REUTERS/Vasily Fedosenko
Investors are worrying how the company will deal with its huge debt pile, $100 billion (£658 million), as copper prices fall. Glencore is not especially profitable.
But on Tuesday Citi told investors to buy shares in Glencore, saying "the market's response is overdone."
And it added that if investors can't see that then Glencore's management should take the company private.
Glencore shares opened up as much as 6% in London on Tuesday following the note.
They're now trading up over 9% at 10.18. a.m. BST (5.18 a.m. ET).
Investing.com
But if Glencore is going private it might mean a payday for any brave investors willing to buy in now. Glencore issued new shares at £1.25 ($1.90) earlier this month and Citi sets a target price of £1.70 ($2.58). Shares closed on Monday at 69.17p ($1), so clearly shareholders could demand a premium.

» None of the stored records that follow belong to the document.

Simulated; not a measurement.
{"film": "MoSi2", "face": "tetragonal MoSi₂(112)", "precursor": "Mo(N(CH3)2)4", "co_reactants": ["Si2Cl6", "H2"], "about": "A calculated cycle of thermal atomic layer deposition (ALD), in growth on one face of the film itself, so it says nothing of nucleation on another material. Its values are calculated, and use a measurement only where they say so. The precursor and the process may never have been tried, and volatility wasn't calculated. * marks an adsorbed species, (g) a gas and (s) a solid. Formulas show which atoms are joined, and no multiple bonds.", "caveat": "In rev-vdW-DF2's tests of this slab with Cl, CO and an adatom, a finer k-mesh than the energies' moved an energy of adsorption by up to 0.02 eV (1.8%), a wider cell (where the site was the same) by 0.03 eV (2.3%), and more held layers by 0.09 eV (7.4%), where the percentages are of those energies' mean size. Its outer atoms shift off their symmetric places, in patterns that lie within 0.02 eV a cell of one another. The film is taken to be this form of the crystal, though it may grow in another, or be amorphous.", "series": ["Thermal ALD on tetragonal MoSi₂(112) with Si2Cl6 and then H2, in which the metal's precursor changes", "Thermal ALD on tetragonal MoSi₂(112) from Mo(N(CH3)2)4, in which the co-reactant changes", "Thermal ALD from Mo(N(CH3)2)4 and Si2Cl6 and then H2, in which the film or its face changes"], "conditions": "Mo(N(CH3)2)4 at 10 Pa for 2 s, then Si2Cl6 at 100 Pa for 10 s, then H2 at 100 Pa for 10 s, each followed by 5 s in vacuum.", "method": {"slab": "The slab was cut from the crystal at rev-vdW-DF2's lattice (a = 3.215, c = 7.867 Å), and is 8.3 Å thick, with its lowest 57% of atoms held and Si outermost. In rev-vdW-DF2 it had the lowest surface energy of 19 endings of 9 low-index faces that aren't polar, each in its smallest cell, at chemical potentials midway between those of the film's equilibria with its two neighbouring solids.", "dft": "Plane-wave PAW DFT in our DFT code. Each adsorbed fragment and each step was calculated alone on a slab about 11 to 14 Å wide. Learned potentials proposed poses and paths, and rev-vdW-DF2 gave the structures and the adsorbates' harmonic vibrations. r²SCAN+rVV10, optB88-vdW and RPBE are single points on those. optB88-vdW is close kin to rev-vdW-DF2, so their agreement shows little. RPBE has no dispersion, and can leave a molecule unbound on those structures, which acts as a false barrier to its landing, so its kinetics means little for bulky precursors.", "network": "The steps were listed by rule: the loss of each ligand, the scissions of small fragments, chosen transfers of H and of ligands, and the ways to volatile products. A step outside that list may be faster. A metal complex or silane that any of our cycles doses is taken only in the pose in which it lands, even where a step makes it on the face. Some have a form that is lower by 0.2 to about 2 eV, so such a step can be far too slow. A larger ligand breaks down only by the one or two routes that a rough search with the learned potential PET-MAD found easiest, and takes H in one order. That choice matters: for one Ru precursor, adding other cycles' carbon fragments cut the growth 7 to 600 times, and the precursor's own deposition thousands of times.", "rates": "Harmonic transition-state theory, on the adsorbates' own modes less a saddle's lowest, with those under 50 cm⁻¹ raised to that, and ideal gases with their full entropy. There's no tunnelling, and equivalent paths count once. Diffusion and a molecule's landing in its adsorbed state are assumed to have no barrier. An atom joins or leaves a solid, with no barrier, as a bare adatom. On a flat face a lone one usually lies well above the solid, so the last ligand may leave more easily at a real step or island. A metal atom can also do so with one of the face's O, as at a kink, and in a further run with one halogen. Either can give etching, which may or may not be real. Where DFT's layers of a compound film's own elements, or of Al or Zn, gather into islands, atoms also pass straight between those and the solids, which can speed etching as well as growth, though a step's values are a lone adatom's. Other atoms first have to leave theirs.", "simulation": "Our own mean-field rate equations, with 15 sites a nm² and nothing fitted to measurements, ran from the clean face until the cycles repeated, or for 20 to 100 cycles. A longer run, or shorter time steps, can change an outcome, even one that isn't marked as still changing. By-products never return, one with a metal, Si or B but no C or H leaves no faster than its vapour pressure in that functional allows (where it isn't also a reactant, and the calculated solids and 100 Pa of O2 can make it up; RPBE's is often many powers of ten above the others', and can give false etching), and the face keeps its structure. In a cycle, residues stay on top and block the face, and a solid that their chemical potentials favour is only noted. The precursor was also run by itself, on the steps that all its cycles on this face share, and once more with its metal's carbides, nitrides, oxides and phosphides free to grow and one atomic layer of the film within reach. Any carbon of its own can also become graphite, with no barrier, in a third such run, and in no other. No other solid has a surface of its own, so the model can miss the growth of an oxide that ends a real window. The metal and each calculated compound of the film's two elements can grow, with no barrier to nucleation or to mixing, though a bare metal atom reaches a compound only through its pure solid, and one atomic layer of the earlier film can react in each cycle, or in the whole of a reactant's run by itself. Many windows rest on that depth: with four layers, the growth or the precursor used moved by over 10%, at the usual dose or a hundredfold one, at 59% of 1,936 points in compounds' windows in rev-vdW-DF2. Si or B that nothing takes up stays adsorbed, so its dose limits itself by assumption.", "crowding": "A fragment's binding weakens as in DFT's layers of it, or of one with the same two or more atoms other than H, and steeply beyond the densest, which a small cell can make too sharp for a large ligand. Any other, and NH3, is raised by the layer's spreading pressure times its van der Waals footprint, and if it's volatile by at most its binding. A gas with a calculated vapour pressure counts as volatile above 1e-4 Pa, a sharp switch that can itself set an onset. A metal complex's saddle is raised as its reactants are, and any other by the mean of its two sides. There are no hydrogen bonds between unlike species, so NH3 and H2O are hindered too much. In 267 of our rev-vdW-DF2 calculations of a fragment or a saddle in a layer of another, made after this rule was chosen, the mean rise was 0.60 eV, and 0.93 eV by this rule, whose mean error was 0.45 eV (68% of the rises' mean size). 67% of those layers were of O, H, NH or Cp, and 89% on pure metals. A full layer can jam, since a step's products need their whole size in it, which can give a false lack of growth. Growth can be very sensitive to those sizes: making one residue 7% smaller cut one cycle's a hundredfold, and giving fragments that differ only in H their own sizes, in place of one, moved some onsets by over 200 K, in several functionals alike. The model also assumes that H crowds only H, that bare metal atoms crowd only each other, that a co-reactant's own O, N, halogen, Si, B, Al or Zn species crowd only each other (but for O beside a halide or oxide precursor), and that all the rest crowd each other. In DFT's layers those groups do crowd each other. The assumption stands in for a real layer's defects and for reactions on top of it, so the groups' amounts can add up to more than a real face holds. One further run has a single group."}, "checks_against_measurements": ["This model missed our pass mark against published processes (70% of each 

0.2324], ["Si", 0.1667, 0.8333, 0.2324], ["Si", 0.0, 0.0, 0.2324], ["Si", 0.1667, 0.3333, 0.2324], ["Si", 0.3333, 0.6667, 0.2324], ["Si", 0.3333, 0.1667, 0.2324], ["Si", 0.5, 0.5, 0.2324], ["Si", 0.6667, 0.8333, 0.2324], ["Si", 0.5, 1.0, 0.2324], ["Si", 0.6667, 0.3333, 0.2324], ["Si", 0.8333, 0.6667, 0.2324], ["Si", 0.8333, 0.1667, 0.2324], ["C", 0.1667, 0.6667, 0.247], ["C", 0.3333, 0.0, 0.247], ["C", 0.1667, 0.1667, 0.247], ["C", 0.3333, 0.5, 0.247], ["C", 0.5, 0.8333, 0.247], ["C", 0.5, 0.3333, 0.247], ["C", 0.6667, 0.6667, 0.247], ["C", 0.8333, 0.0, 0.247], ["C", 0.6667, 0.1667, 0.247], ["C", 0.8333, 0.5, 0.247], ["C", 0.0, 0.8333, 0.247], ["C", 0.0, 0.3333, 0.247], ["H", 0.1667, 0.6667, 0.2717], ["H", 0.3333, 0.0, 0.2717], ["H", 0.1667, 0.1667, 0.2717], ["H", 0.3333, 0.5, 0.2717], ["H", 0.5, 0.8333, 0.2717], ["H", 0.5, 0.3333, 0.2717], ["H", 0.6667, 0.6667, 0.2717], ["H", 0.8333, 0.0, 0.2717], ["H", 0.6667, 0.1667, 0.2717], ["H", 0.8333, 0.5, 0.2717], ["H", 0.0, 0.8333, 0.2717], ["H", 0.0, 0.3333, 0.2717], ["Sn", 0.3386, 0.8177, 0.6998], ["O", 0.1767, 0.834, 0.9614], ["Sn", 0.2859, 0.7872, 0.9317], ["O", 0.6796, 0.1705, 0.9097], ["O", 0.9677, 0.4555, 0.6726], ["O", 0.9838, 0.3082, 0.9094], ["Sn", 0.0773, 0.9065, 0.8611], ["O", 0.1207, 0.3714, 0.8519], ["O", 0.7057, 0.8493, 0.7607], ["O", 0.6851, 0.2133, 0.7253], ["O", 0.0894, 0.0969, 0.8539], ["O", 0.0181, 0.3676, 0.7353], ["O", 0.4128, 0.5127, 0.8707], ["O", 0.5341, 0.3493, 0.8907], ["O", 0.5288, 0.3535, 0.7206], ["Sn", 0.156, 0.013, 0.697], ["O", 0.3437, 0.8744, 0.7884], ["O", 0.475, 0.6909, 0.7981], ["O", 0.8462, 0.4313, 0.7862], ["O", 0.6612, 0.338, 0.6695], ["Sn", 0.334, 0.3899, 0.7016], ["O", 0.5132, 0.8643, 0.725], ["O", 0.3423, 0.1672, 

lowest frequencies typically rose by half, and at most nearly threefold, while some others fell. So a weak peak in the rates can come from that cut-off.", "Scattering by the defect's spin, or by its hopping between equivalent distortions, is left out.", "In r²SCAN the guest has moved 1.3 Å off the site of the C that it replaces, so it isn't a plain substitution, and is more like an interstitial beside a vacancy.", "Spin–orbit coupling is left out.", "In r²SCAN, the added resistivity at 1e20 per cm³ changes by 8.6% on the coarser mesh of wavevectors, by relaxation times, and by 1% if the second neighbours' own force constants come from the strain alone.", "At 1e21 per cm³, much of the conductivity by relaxation times (49% in r²SCAN, 50% in HSE06 and 52% in PBEsol) is our extrapolation to longer waves than the mesh holds, so the bulk values from that concentration up are rough. Such waves travel far, and a thin or fine-grained sample would conduct less.", "In the small supercell, one k-point leaves a force of up to 0.17 eV/Å in r²SCAN on the structure that was relaxed with several. So the defect feels its periodic images strongly there, and the other methods' differences from r²SCAN are less sure.", "The pure crystal's own force constants and scattering rates were calculated once beforehand, in 308 core-hours, which the runs below leave out.", "VASP prints its BRMIX warning once in a charged cell's first, rough run, since that starts from neutral atoms' density. That one is harmless."]}, "run_times": ["r²SCAN relaxation in VASP, 2 runs (72 to 256 atoms): 640 to 2,951 s each on 32 vCPUs (AMD EPYC, Intel Xeon).", "r²SCAN relaxation in VASP (72 atoms): 134 s on 16 vCPUs (Intel Xeon).", "r²SCAN force constants in VASP, 3 runs (72 atoms): 1,332 to 1,855 s each on 16 vCPUs (AMD EPYC, Intel Xeon).", "the change in the force constants, and the supercell's stability, 4 runs: 1 to 2 s each on 4 vCPUs (AMD EPYC, Intel Xeon).", "r²SCAN force constants in VASP, 6 runs (256 atoms): 2,843 to 4,830 s each on 32 vCPUs (AMD EPYC, Intel Xeon).", "the T-matrix, and the Boltzmann equation in phono3py, 3 runs: 200 to 271 s each on 16 vCPUs (AMD EPYC).", "HSE06 relaxation in VASP (72 atoms): 520 s on 16 vCPUs (Intel Xeon).", "HSE06 force constants in VASP, 3 runs (72 atoms): 1,399 to 2,658 s each on 16 vCPUs (AMD EPYC, Intel Xeon).", "PBEsol relaxation in VASP (72 atoms): 207 s on 16 vCPUs (AMD EPYC).", "PBEsol force constants in VASP (72 atoms): 1,107 s on 16 vCPUs (Intel Xeon)."]}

Here's the key paragraph from Citi:
We believe that in the event the equity market continues to express its unwillingness to value the business fairly, the company management should take the company private, whereby restructuring measures can be taken easily and quickly, with a potential float of just the industrial business occurring further down the track.
Citi thinks the close to 60 banks dealing with Glencore are unlikely to pull credit lines unless there is a credit rating change, which it also thinks is unlikely. Glencore's trades and mining inventory are also largely hedged, so big price falls shouldn't have a corresponding effect.
CEO Ivan Glasenberg still owns just shy of 10% of Glencore, so the lower the price drops, the worse it gets for him. On Monday he lost $500 million (£329 million) in paper value alone.
And shares are more likely to go up than down. Since listing in 2011 at £5.30 ($8), Glencore's share price has more or less been a straight slide downward. Investors find it hard to wrap their heads around the complexities of the business.
It might make sense to take Glencore private then.
It's worth bearing in mind through all this that Citi may have a dog in the fight - the investment bank was one of two running the $2.5 billion (£1.65 billion) rights issue earlier this month and also helped run the company's 2011 IPO.